HONG KONG (CNN) -- North Korea surprised the international community Wednesday by launching a long-range rocket just days after suggesting it would be delayed, South Korea's Ministry of Defense said.
"Shortly after the liftoff, Aegis radar system in the Yellow Sea detected the move," a senior military official was quoted by South Korea's semi-official Yonhap press agency as saying. Yonhap added that President Lee Myung-bak has convened an emergency security meeting in Seoul.
The Japanese government confirmed to CNN by phone that it took place at 9.49 a.m. local time and passed over the island of Okinawa, though no action was taken to shoot it down. It said parts of the three-stage rocket came down in the sea off the Korean Peninsula, with another part dropping into the sea near the Philippines.
Chief Cabinet Secretary Osamu Fujimura told reporters at a press conference in Tokyo that Japan had demanded restraint from Pyongyang and that "it is extremely regrettable that North Korea forced the launch despite our protest. It is not acceptable and we strongly protest against it."
Wednesday's news comes as a surprise after North Korea announced Monday that it was extending the launch window into late December, citing technical issues in an engine. On Tuesday, satellite images purportedly showed the rocket being moved from the launch pad, Yonhap said.
The test has been widely condemned by other countries like the United States and South Korea, which say it is a cover for testing ballistic missile technology. The North insists the launch is aimed at putting a scientific satellite into orbit.

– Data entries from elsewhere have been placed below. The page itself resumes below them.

Computed values

compound & symmetry & system & method & atomic volume [Å³/atom] & experimental value \\
\hline
trigonal CoAg$_2$Cu$_3$Sn$_6$ & P3m1 & - & AM05 & 19.2 & - \\
ScTiNO2 & Imma & - & MACE-MPA-0 (machine-learned potential) & 10.9 & - \\
rhombohedral Ga$_2$SeS & R3m & (0001) biaxial strain, ε = +1% & r²SCAN+D4 & 23.4 & - \\
rhombohedral Pd$_2$NiSn$_4$ & R$\bar{3}$m & under uniaxial strain of +1.5% in the [1$\bar{1}$00] direction & r²SCAN & 20.3 & - \\
AlB3NP3 & Pm & - & GGA-PBEsol & 11.7 & - \\
monoclinic Cs$_4$Pb$_4$I$_3$Cl$_9$ & Pm & (100) biaxial strain, ε = +2% & PET-OMat-S (machine-learned potential) & 39.9 & - \\
monoclinic Y$_4$AuAsSe$_2$ & P2/m & under uniaxial strain of -0.8% in the [010] direction & r²SCAN & 24.7 & - \\
Ru5NiAl6 & Cmmm & - & vdW-DF3-opt1 & 13.0 & - \\
tetragonal Sc$_5$AgSe$_8$ & I$\bar{4}$ & - & GGA-PBEsol & 22.6 & - \\
C4H10Br2CuN10 & P-1 & at 2 GPa & MACE-MPA-0+D3(BJ) (machine-learned potential) & 10.7 & C4H10Br2CuN10 (P-1) at ambient pressure: volume = 11.06 Å³/atom (295 K, diffraction) \\
Ag5PdAl9 & R3 & +3.6% biaxial strain in the (10-10) plane & r²SCAN & 17.9 & - \\
tetragonal Au$_4$Sn & I4/m & - & BEEF-vdW & 19.9 & - \\
orthorhombic CdCu$_2$O$_3$ & Pmmn & - & GGA-PBEsol & 11.7 & - \\
orthorhombic Mg$_8$SeTe$_7$ & Pmm2 & under uniaxial strain of +3% in the [010] direction & HSE & 33.0 & - \\
rhombohedral lanthanum chromium oxide & R$\bar{3}$c & - & r²SCAN & 11.7 & volume = 11.79 Å³/atom (diffraction) \\
orthorhombic NbW$_3$S$_4$Se$_4$ & Imm2 & under uniaxial strain of +3% in the [001] direction & GFN1-xTB (tight binding) & 17.9 & - \\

When it announced its plans on December 1, the reclusive North Korean regime said it intended to carry out the launch between Monday and December 22. But on Saturday, the state-run Korean Central News Agency (KCNA) said the launch could be delayed.
In a new article Monday, KCNA reported that scientists and technicians had "found technical deficiency in the first-stage control engine module of the rocket," citing a spokesman for the Korean Committee of Space Technology.
Previous launch attempts by the North in 2006 and 2009 also failed to achieve their stated goal of putting a satellite into orbit and provoked international condemnation.
Pyongyang has said the planned rocket launch would be "true to the behests" of Kim Jong Il, the late North Korean leader and father of Kim Jong Un, head of the ruling regime.
Kim Jong Il died on December 17 last year, so the first anniversary of his death falls within the launch window that North Korea has announced.
Experts also speculate that Pyongyang wants this launch to happen before the end of 2012, the year that marks the centenary of the birth of Kim Il Sung, the founder of North Korea and grandfather of Kim Jong Un.